Originally Posted by Artikbot
There was also no way of Intel ever making a CPU faster than the A64 after the Pentium 4/D...
Agreed. I don't think Nvidia can ever top ATI's efficiency after the Fermi disaster either.
Originally Posted by The Stilt
The only reason why Intel was able to recover so fast after their downfall with Netburst, is because they had a highly efficient core design ready (P6M), the money and the fabs. AMD meanwhile neither got a design they can or even want to modify (in the same way Intel did with P6M), the money or the fabs.
False. AMD is in the exact same boat as Intel circa 10 years ago.
- High-power architecture is inherently awful? Check.
- Still trying to squeeze as much out of it for the time being? Check.
- Actively developing a separate low-power architecture? Check.
- Using that low-power architecture as a basis for the new, not-terrible high-power architecture? Check.
- Using a design more similar to the previous good high-power architecture? Check.
Identical situations. Intel realized the P4 sucked, they went back to a P3-derived design, and much of it was based on the low-power P6M. AMD realized Bulldozer sucked, is going back to a K10-derived (IIRC) design, and much of it will be based on Jaguar/Puma. The only difference is that AMD is at TSMC's and/or GloFo's mercy when it comes to fabs.
Originally Posted by EniGma1987
Highly doubtful. There *may* be a 16 core processor for server that is two of the 8 cores glued together, and there was one rumor of a massive 16 core APU with HBM on package and everything, also going to be meant for server. There is probably only about a 5% chance we will see a 16 core CPU in the desktop space.

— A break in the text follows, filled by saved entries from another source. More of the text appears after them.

Computed values

## Ba2Sr6Au(1 1 1) slab (Fm-3m, No. 225), 14.1 Å slab
r²SCAN results
remark: doubtful
DOS within ~0.2 eV of E_F: 1.249 states/eV per atom

## WNiSi(0 0 1) slab (Pnma, No. 62), 3.5 Å slab
GGA-PBEsol results
DOS within ~0.2 eV of E_F: 0.704 states/eV per atom

## Mn3Ga4(0001) slab (R-3m, No. 166), 6.5 Å slab
HSE results
DOS within ~0.2 eV of E_F: 0.238 states/eV per atom
near-E_F spin polarization: 11.03 %
highest spin magnetic moment among all atomic sites: 3.933 Bohr magnetons

## Mn2Ge(0 0 1) slab (I4/mmm, No. 139), 12.3 Å slab
GGA-PBEsol results
remark: doubtful
DOS within ~0.2 eV of E_F: 0.904 states/eV per atom
near-E_F spin polarization: 25.70 %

Calculated properties

DD-r2SCANH gives orthorhombic BaSr3O8 [Pmm2] (strained +3.38% in shear between [001] and [100]) a calculated minimum direct band gap of 6.473 eV and a median energy of optical transitions of 13.61 eV.

MS2 gives bcc Pb (ε = +1% along [001], all other strain components zero) a calculated band gap of 0.00 eV. As measured, unstrained Pb (Fm-3m) has a band gap of 0 eV (a metal, no gap).

r2SCAN+rVV10 gives Mo2VReTe8 [Imm2] an electron effective mass of 1.00 m₀.

r2SCAN meta-GGA gives tetragonal HoY2O4I [P4/mmm] an electron effective mass of 0.85 m₀.

DFT (PBEsol) predicts that rhombohedral KNaSr2Cl6 [R3] (uniaxial strain ∥ [11-20]: +0.75%) has an average volume per atom of 30.5 Å3/atom.

PET-OMat-S (machine-learned potential) predicts that Cs2Cu2ZrTe4 [C222] (-2.25% biaxial strain in the (001) plane) has an average volume per atom of 33.6 Å3/atom.

rev-vdW-DF2 gives an atomically thin sheet of Sn2SeTe a valence band maximum below the vacuum level of 4.23 eV.

PET-OMAD-S (machine-learned potential) predicts that rhombohedral YRu [R-3m] has a Θ_D (elastic) of 230.1 K.

DFT (PBEsol) gives tetragonal Co2B [I4/mcm] (uniaxial strain ∥ [110]: -1%) an average DOS within approximately ±0.2 eV of the Fermi level of 1.020 states/eV per atom, a spin polarization P close to the Fermi level of -48.59 %, a maximum site-projected spin moment of 0.968 Bohr magnetons, an E(ε) − E(0) of 0.758 meV atom⁻¹ and a uniaxial normal stress (compression negative) of -3.300 GPa. When unstrained Co2B (tetragonal I4/mcm) is measured, the ordered moment is 0.76 μB (for Co, magnetization).

AM05 predicts that antifluorite K2O has an average volume per atom of 21.9 Å3/atom. In the lab, it shows a volume of 22.22 Å³/atom (diffraction).

DFT (PBEsol) gives tetragonal Sc5PdAl4 [P4/mmm] (same cell size and shape as Sc5PdGa4) (remark: doubtful) an average DOS within approximately ±0.2 eV of the Fermi level of 0.395 states/eV per atom.

DFT (PBEsol) gives orthorhombic La4NbSe2S [Fmmm] an average DOS within approximately ±0.4 eV of the Fermi level of 0.937 states/eV per atom.

HSE06 hybrid DFT gives monoclinic Cd4ZnHgSe5Te [Cm] (uniaxial strain ∥ [001]: -1.5%) a cell length a of 16.19 Å, a b of 4.358 Å, a lattice parameter c of 10.20 Å, a density of 5.923 g/cm³, an average nearest-neighbour interatomic distance of 2.615 Å and a smallest first-neighbour distance of mercury of 2.660 Å.

RPA@r2SCAN gives NbV5 [P-3m1] an E_form of 0.01 eV/atom.

HSE06 hybrid DFT gives Hf2ZrSiC4 [P3m1] (P3m1 order with 30% unlike pairs) an E_form of -0.24 eV/atom.

r2SCAN+D3(BJ) gives tetragonal Ag2Bi2O2SSe [P4mm] an average volume per atom of 18.1 Å3/atom.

First-principles data

Crystal, Symmetry, System, observed, Functional, Remark, Result
Ti2SiGe (100), C2/m, 8.7 Å thin film, -, DFT (PBEsol), -, work function 3.79 eV
CuAu-type InGaAs2, -, "zinc-on-gallium substitution, site fraction 1/8", -, DFT (PBEsol), -, theoretical ε(lowest unoccupied) − ε(highest occupied) 0.000 eV
K5Cl3Br2 (100), Immm, 4.5 Å thin film, -, DFT (PBE), -, conduction band minimum below the vacuum level 0.78 eV
Ga4ScAl3O12, P1, -, -, WC, doubtful: it includes the strain energy of another functional's geometry, formation energy referenced to the Cm phases of GaAlO3 and GaScO3 -6.681 meV atom⁻¹
Sn3PbSe4, Pm-3m, "sodium-on-lead substitution, site fraction 1/4", -, DFT (PBEsol), -, theoretical ε(lowest unoccupied) − ε(highest occupied) 0.000 eV
high-temperature lanthanum borate, -, -, -, HSE06+D3(BJ), -, theoretical band-gap energy 6.26 eV
LiBaBi (10-10), P-62m, 7.3 Å thin film, -, DFT (PBE), -, conduction band minimum below the vacuum level 2.37 eV
TiSnO4, I-4m2, -, -, DFT-LDA, -, compression modulus 186 GPa
CoNiCu, P3m1, -, -, DFT (PBEsol), -, formation energy from the elements 0.06 eV atom⁻¹
TlGaSeTe, P-3m1, -, -, PET-OMat-S (machine-learned potential), doubtful: it includes the strain energy of another functional's geometry, formation energy from the elements -0.22 eV atom⁻¹
Mn2SSe, R-3m, "I substituting for Se, 1 in 7", -, r2SCAN meta-GGA, doubtful: it includes the strain energy of another functional's geometry, substitution energy E_sub 2.15 eV
Zn5S3Se2, R3m, -, -, DFT (PBEsol), -, atomic volume 20.5 A^3/atom
wurtzite gallium(III) arsenide, P63mc, -, GaAs (F-43m): volume = 22.59 Å³/atom (diffraction), MS2, -, atomic volume 23.0 A^3/atom
ZrNbN2, P-6m2, "sulfur-on-nitrogen substitution, site fraction 1/18", -, DFT (PBE), -, substitution energy E_sub 2.51 eV
lithium bismuthate, R-3c, -, -, DFT (PBEsol), -, atomic volume 12.0 A^3/atom
AgTiGe, -, "(10-10) film, ≈12-Å-thick layer with the outermost Ag substituted by Tl, indices in the ordered crystal's lattice basis", -, DFT (PBEsol), -, mean density of states in a window of roughly ±0.2 eV centred on EF 0.912 states/eV per atom; largest local spin magnetic moment μ_spin 0.000 μ_B
hcp ruthenium metal (0001), -, 4.3 Å thin film, -, DFT (PBEsol), -, average nearest-neighbour interatomic distance 2.508 Å; slab thickness between the outermost nuclei 1.970 Å; shortest nearest-neighbor distance 2.508 Å
Ti3AlC, R-3m, "boron-on-carbon substitution, site fraction 1/7", -, r2SCAN meta-GGA, -, a-axis lattice constant 5.911 Å; c-axis length 7.236 Å; average nearest-neighbor distance at the 6-coordinate dopant site 2.123 Å; change in average atomic volume 0.880 %
Mg2CdHg2S2Te3, Cm, -, -, DFT-LDA, -, shortest nearest-neighbor distance 2.443 Å
lonsdaleite germanium (10-11), -, 10.7 Å layer with hydrogen surface passivation, -, WC, -, theoretical lowest direct bandgap 0.765 eV
K2Te, Fm-3m, "(111) surface, 14.3 Å film", -, DFT (PBEsol), -, conduction band minimum below the vacuum level 1.54 eV
SnGeS2, Pmn21, -, -, rev-vdW-DF2, -, a-axis lattice constant 3.850 Å; unit-cell edge length b 10.92 Å; c-axis length 4.331 Å
ScAlO3, R-3, "neutral O vacancy, 40-atom cell", -, DFT-LDA, -, mean outward NN displacement Δr around the defect -0.011 Å; maximum host-atom displacement Δr_max 0.049 Å
HZO (010), Pmmn, 3.6 Å thin film, -, CHGNet 0.3.0+D3(BJ) (machine-learned potential), -, γ_surf 1.03 J/m2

Probably not true. AMD's new design is actually pretty smart. Cores are arranged in quad-core modules. This shouldn't be confused with a Bulldozer-style CMT module though - they're fully independent cores - since it's more like prebuilt "blocks" that can easily make large chips. I guess it's a bit like a shader engine in a GPU? I dunno how to describe it, since I'm not aware of any current processor using a similar design. Well, there's the PS4's and Xbone's APUs with two quad-core blocks of Jaguar cores. It's likely less efficient than Intel's ringbuses for their massive Xeons, but it's surely cheaper to design.
The reason we don't have a 5M/10C or larger Vishera die is thanks to die size and yields. Vishera is pretty big at 320mm2
or so. A 5M/10C die would be 25% bigger at 400mm2
and an 8M/16C die would be a massive 640mm2
. That's assuming that the growth is linear, which it wouldn't necessarily be, but still, it's a big die. On the other hand, with 14nm, the transistor density should be on the order of twice as dense. With that same ~300-350mm2
die (Thuban's six cores were on the upper end of that, 346mm2
IIRC), they should be able to have a 16 core die give or take a quad-core block fairly easily. Using a G34-style dual-die chip, a 32-core CPU using SMT is very easily doable.
And they need that, certainly. Skylake is coming with 28C/56T dies. If AMD does a very, very good job with their SMT implementation, then they might just tie it in fully multithreaded applications.